The Macon Republican, reported in their October 26, 1912, issue the following:
"The touching article in the Elmer Journal is about the interment of a tramp, who was found dying on Ed I. Dunham’s farm. The good people of Elmer cared for the poor derelict the same as if he were one of their own citizens, and when he died they gave him a Christian burial. There is more good in the world than we sometimes think.”
In January of 1913, it was reported by the Macon Times-Democrat, that the Elmer Journal had been sold to Mr. H. L. Osborne of Ottumwa, Iowa, who would succeed Miss Alpha Deane Moody. Miss Moody then moved to Newton, Iowa, where she took a position on one of the Newton daily papers. Mr. Osborne, the son L. B. Osborne, a former editor of the paper, remained as editor until May of 1916, when Mr. John R. Christian of Columbia leased the paper. Mr. Osborne was reported to have accepted a “lucrative position” at the La Jora Enterprise Publishing Company in La Jora, Colorado. Mr. Christian took charge officially on Friday, May 5, 1916. His tenure at the paper must have been short since the La Plata Home Press printed in there November 23, 1916 issue that a Mr. E. T. Barnes was editor of the Journal.

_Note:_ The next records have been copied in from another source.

Computed values

[SevenNet-0 (machine-learned potential)] ScHf2Nb [Pmm2], -3% biaxial strain in the (001) plane, other dimensions held (remark: doubtful: it relaxed to a cell whose proportions differ from the given one's by over 8%): energy relative to the unstrained cell = 24.90 meV/atom, mean in-plane stress, positive in tension = -6.535 GPa
[PBEsol] rhombohedral FeCo [R3̄m, #166]: volume = 11 Å³/atom [experiment: FeCo (Pm-3m): volume 11.66 Å³/atom (diffraction)]
[LDA] CeMg2Si2-type BaPd₂As₂: density of states within about 0.2 eV of the Fermi level = 0.483 states/eV per atom
[LDA] WAg [Pmma]: volume = 16 Å³/atom
[PET-OMat-S (machine-learned potential)] orthorhombic NiCu [Cmmm, #65], under 3 GPa pressure: volume = 11 Å³/atom
[PET-OMat-S (machine-learned potential)] orthorhombic TaVMo₂P₄ [Pmm2, #25]: volume = 15 Å³/atom
[PBE+D3(BJ)] trigonal ordered GaSe₀.₇₅S₀.₂₅ [P3m1, #156], (0001) biaxial strain, ε = +2%: volume = 24 Å³/atom
[PBE] cubic Tl₃SbI₆ [Fm3̄m, #225], under 6 GPa pressure: volume = 39 Å³/atom
[GFN1-xTB (tight binding)] tetragonal ordered InP₀.₅As₀.₅ [P4̄m2, #115], strained +6.75% in shear between [001] and [100]: energy relative to the unstrained cell = 9.309 meV/atom, shear stress = 1.661 GPa
[PBEsol] Cu2ZnSnS4 [I-4]: formation energy = -0.5 eV/atom [experiment: formation enthalpy -468 kJ/mol (at 298 K, by reaction calorimetry from simple sulphides)]
[PBEsol] TiMoGeSi3 [C2], -1.5% biaxial strain in the (001) plane: density of states within about 0.2 eV of the Fermi level = 0.408 states/eV per atom, energy relative to the unstrained cell = 6.714 meV/atom, mean in-plane stress, positive in tension = -5.179 GPa
[PBE] cubic perovskite BaNbO₃ [Pm3̄m, #221], -0.75% uniaxial strain parallel to [110]: density of states within about 0.2 eV of the Fermi level = 0.256 states/eV per atom, energy relative to the unstrained cell = 0.542 meV/atom, uniaxial stress, positive in tension = -1.635 GPa
[SevenNet-0 (machine-learned potential)] tetragonal Mo₂Al₂Cu [I4mm, #107] (remark: doubtful: it relaxed to a cell whose proportions differ from the given one's by over 8%): formation energy = -0.2 eV/atom
[r2SCAN] CdSnMgO3 [Pmm2]: electron effective mass = 0.40 m_e
[LDA] monoclinic Se₃Cl₂ [P2₁/c, #14], +2.4% uniaxial strain parallel to [100]: volume = 24 Å³/atom
[r2SCAN] WSiAs [P4/nmm]: density of states within about 0.2 eV of the Fermi level = 0.483 states/eV per atom
[PBE] Fe2ZnHgSb4 [P-3m1]: magnetic moment = 0.3 μB/atom
[PET-MAD-S 1.6+D3(BJ) (machine-learned potential)] trigonal ordered GaTe₀.₂₅Se₀.₂₅S₀.₅ [P3m1, #156]: formation energy = -0.7 eV/atom
[PBEsol] orthorhombic In₂AlP₂As [Imm2, #44], -1% uniaxial strain parallel to [010]: hole mass (harmonic mean over directions) = 0.176 m_e, energy relative to the unstrained cell = 0.736 meV/atom, uniaxial stress, positive in tension = -0.952 GPa
[PBEsol] LiScS2 [P3m1], on the lattice of LiGaS2: mean distance to the nearest neighbour = 2.304 Å
[MACE-MPA-0 (machine-learned potential)] orthorhombic TiSnS₄ [Imma, #74] (remark: without LO-TO splitting): highest zone-center phonon = 322 cm-1
[EAM (force field)] cubic CuAl₃ [Pm3̄m, #221]: shear modulus (Hill average) = 75.33 GPa, Young's modulus (Hill average) = 198.9 GPa, energy relative to the C2/m structure = -26.85 meV/atom, Poisson's ratio (Hill average) = 0.320, longitudinal speed of sound in a polycrystal = 8.071 km/s, transverse speed of sound in a polycrystal = 4.150 km/s
[PET-OMAD-S (machine-learned potential)] cubic indium(III) nitride, under 4.5 GPa pressure: volume = 15 Å³/atom [experiment: InN (P63mc) at ambient pressure: volume 15.39 Å³/atom (diffraction)]
[MEAM (force field)] L12 MnNi₃: lowest optical phonon at the zone centre (negative if imaginary) = 212.7 cm⁻¹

At the PBEsol level, rhombohedral GeSi4 (space group No. 160) ((10-10)-plane biaxial strain: +1%) (remark: doubtful: the gap is so narrow that the bands may be inverted) shows an average electron effective mass of 0.26 m₀. At the PBEsol level, orthorhombic YScAlN3 (space group No. 65) (remark: doubtful: the gap is so narrow that the bands may be inverted) shows an average electron effective mass of 0.16 m₀. According to LDA, trigonal zirconium disulphide (space group No. 164) has an average electron effective mass of 0.52 m₀. According to PBEsol, cubic BaCaTi2O6 (space group No. 225) ((111)-plane biaxial strain: -1.5%) (remark: doubtful: the result may have an error that comes from the set-up or the analysis) has an average electron effective mass of 0.54 m₀. At the GLLB-SC level, trigonal Zn6S5Se (space group No. 156) ((0001)-plane biaxial strain: -3%) shows an average electron effective mass of 0.20 m₀. According to r²SCAN, TaVO5 (space group Pmm2) (+3% shear strain between [010] and [001]) has an average electron effective mass of 2.25 m₀. According to LDA, rhombohedral Ta2Mo2O11 (space group No. 166) (ε = +2.25% along [11-20], all other strain components zero) has an average electron effective mass of 0.67 m₀. At the r²SCAN level, orthorhombic lead(II) zirconate (space group No. 38) (uniaxial [010] strain of -2%) shows an average electron effective mass of 0.36 m₀. At the r²SCAN level, rhombohedral InGa2AlO6 (space group No. 146) (uniaxial [0001] strain of +1.5%) shows an average electron effective mass of 0.27 m₀. According to r²SCAN, monoclinic sodium metabismuthate (space group No. 12) has an average electron effective mass of 0.39 m₀. According to PBE+D3(BJ), rhombohedral In3GaSe2S2 (space group No. 160) ((0001)-plane biaxial strain: -1%) has an average electron effective mass of 0.12 m₀. According to r²SCAN, monoclinic iodic anhydride (space group No. 14) (+3% biaxial strain parallel to (010), zero out-of-plane strain) has an average electron effective mass of 0.89 m₀. At the PBEsol+D3(BJ) level, Al4SbAs3 (space group P-43m) shows an average electron effective mass of 0.16 m₀. According to r²SCAN, In2Al5AsSb4P2 (space group Cm) has an average electron effective mass of 0.40 m₀. According to LDA, trigonal Cd3HgZn2S6 (space group No. 156) has an average electron effective mass of 0.08 m₀. At the LDA level, a 2D sheet of germanium(II) sulfide shows an average electron effective mass of 0.10 m₀. At the LAK level, Pb2BiTaO6 (space group R-3) shows an average electron effective mass of 0.62 m₀. At the PBE level, monoclinic aluminum orthotantalate (space group No. 12) shows an average electron effective mass of 1.19 m₀. According to PBEsol+D3(BJ), trigonal In9Ga3Se6TeS5 (space group No. 157) has an average electron effective mass of 0.10 m₀. At the r²SCAN level, orthorhombic In3Al2P2Sb3 (space group No. 44) shows an average electron effective mass of 0.06 m₀. At the PBE level, orthorhombic KCuZrS3 (space group No. 63) (remark: doubtful) shows an average electron effective mass of 0.76 m₀. According to GLLB-SC, PbZrO2Se (space group P4/mmm) has an average electron effective mass of 0.16 m₀. According to PBEsol, monoclinic TiGeSiO6 (space group No. 3) (ε = -3% along [010], all other strain components zero) has an average electron effective mass of 3.14 m₀. According to PBEsol+U, tetragonal magnesium titanium trioxide (space group No. 99) has an average electron effective mass of 0.54 m₀.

## Y₃Zr₃Sb₂As₄ (P1̄)
HSE12 results
electronic density of states near the Fermi level (within about 0.4 eV): 0.347 states/eV per atom
enthalpy of mixing ΔH_mix from the R3̄m end members YZrSb₂ and YZrAs₂: 25.17 meV/atom

## CaHgNi₄ (F4̄3m)
LAK results
spin polarization ratio near the Fermi energy: -75.58 %
maximum local spin moment: 0.502 μB

## Mg₂Zn₃SeTe₄ (R3m)
GGA-PBEsol results
cell volume per atom: 28.6 Å3/atom

## ZrCoNiSi₂ (I4̄m2), +2% uniaxial strain along [001]
HISS results
total magnetic moment per atom: 0.33 μB/atom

Cr₂AgS₄ in I4₁/amd, mercury at the silver position, 1 in 4 by rMS-RPBEl (remark: doubtful: it includes the strain energy of another functional's geometry) => substitution energy E_sub -0.37 eV
CdIn₄P₄Se in R3m, (112̄0) face, 4.2 Å film by PBEsol => valence band maximum below the vacuum level 5.42 eV
PdSbF₆ in Fm3̄m, (001) face, 8.3 Å film by r²SCAN => nearest-neighbor distance averaged over all atoms 1.957 Å, geometric slab thickness excluding atomic radii 8.204 Å, minimum atomic pair distance r_min 1.868 Å
CaOCl in C2/m by MACE-MPA-0+D3(BJ) (machine-learned potential) => lowest zone-center optical phonon frequency (negative if imaginary) 105.9 cm⁻¹
copper(I) tetracyanoborate (CuBC₄N₄) in P4̄3m, bismuth at the carbon position, 1 in 16 by HSE06 (remark: doubtful: the result may have an error that comes from the set-up or the analysis) => computed max. energy gap near EF 1.483 eV
SrNi2V2O8 in R-3, F substituting for O (4-fold site), 1 in 32 by r²SCAN => a-axis lattice constant 4.975 Å, unit cell dimension c 21.53 Å, ⟨dNN⟩ at the dopant site 1.815 Å, ΔV_atom/V_atom 0.136 %
BaAg6P2 in P4/mmm, neutral Ag vacancy (14-fold site), 36-atom cell, from the pure elements by HSE06 (remark: doubtful: it includes the strain energy of another functional's geometry) => formation energy 1.01 eV
Y3ScIn4, (110) film, about 10 Å thick, with Zn for the outermost In by LDA => workfunction 2.83 eV
ZrPtGa2 in Pnma, (001) surface, 19.7 Å film by HSE06 => computed E_gap 0.00 eV
Ga₂AlP₃ in P3m1, neutral gallium-on-phosphorus antisite (site 1 of 6), 36-atom cell, from the pure elements by LDA (remark: doubtful: it includes the strain energy of another functional's geometry) => formation energy 2.46 eV
Cr₃PdN in Pm3̄m, oxygen at the nitrogen position, 12.5% O by HSE06 (remark: not the ground state; doubtful) => electronic DOS in a window of about ±0.4 eV centered on the Fermi energy 0.644 states/eV per atom
CaPtP in P-3m1, neutral Ca vacancy, 54-atom cell, from the pure elements by r2SCAN+SOC (remark: doubtful: it includes the strain energy of another functional's geometry) => formation energy 4.58 eV
SnSb₃ in Pmm2, neutral missing antimony atom (next to 6 Sb), 32-atom cell by r²SCAN => electronic DOS in a window of about ±0.4 eV centered on the Fermi energy 0.444 states/eV per atom
ε-indium(II) selenide, strontium at the indium position (site 2 of 2), 1 in 16 by DD-r2SCANH => computed max. energy gap near EF 1.073 eV, computed occupied-unoccupied gap 1.073 eV, total spin moment per cell 1 Bohr magnetons, largest on-site spin moment 0.200 Bohr magnetons [experiment: undoped InSe (P-6m2): band gap = 1.31 eV (4 K, near-band-edge photoluminescence peak)]
YScAg₄ in Cmmm by PBEsol (remark: without LO-TO splitting) => maximum zone-center phonon frequency (no LO-TO splitting) 213 cm⁻¹
CaO2 in C2/c, (010) surface, 8.9 Å film by PBEsol => CBM depth below vacuum 1.34 eV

Information about the paper becomes a bit spotty after 1916. Apparently, Mr. Osborne returned as editor of the Journal, based on an article printed by the La Plata Home Press on January 25 of 1917. It read:
“Another Paper Ceases to Exist
With the issue of the Elmer Journal last week, that paper ceased to exist. The advancing price in print paper and the lack of support are given as the cause of its discontinuance. Since the return of Brother Osborne, the Journal has been a well edited and managed newspaper. We are indeed sorry that he has seen fit to suspend publication of that valued exchange.”
Then on February 1, 1917, the Home Press reported the following:
“Elmer Journal Will Continue
The citizens and business men of Elmer came to the rescue of the Elmer Journal last week, and that splendid paper will continue to do business at the old stand. The enterprising town of Elmer should not be without a paper and we are indeed glad to see the good people rally to the support of that institution.”
Finally, on January 4, 1918, the La Plata Home Press reported:
“Elmer Journal Suspended
With the issue of December 28th, Editor Osborne announces the suspension of the Elmer Journal. No reason is assigned but we surmise that the Journal died from the too common cause lack of support. Mr. Osborne is a skilled printer and we have often wondered why he did not choose a better field.”
The author could find no additional information about the Journal, but believes that it did actually continue to be published until 1922.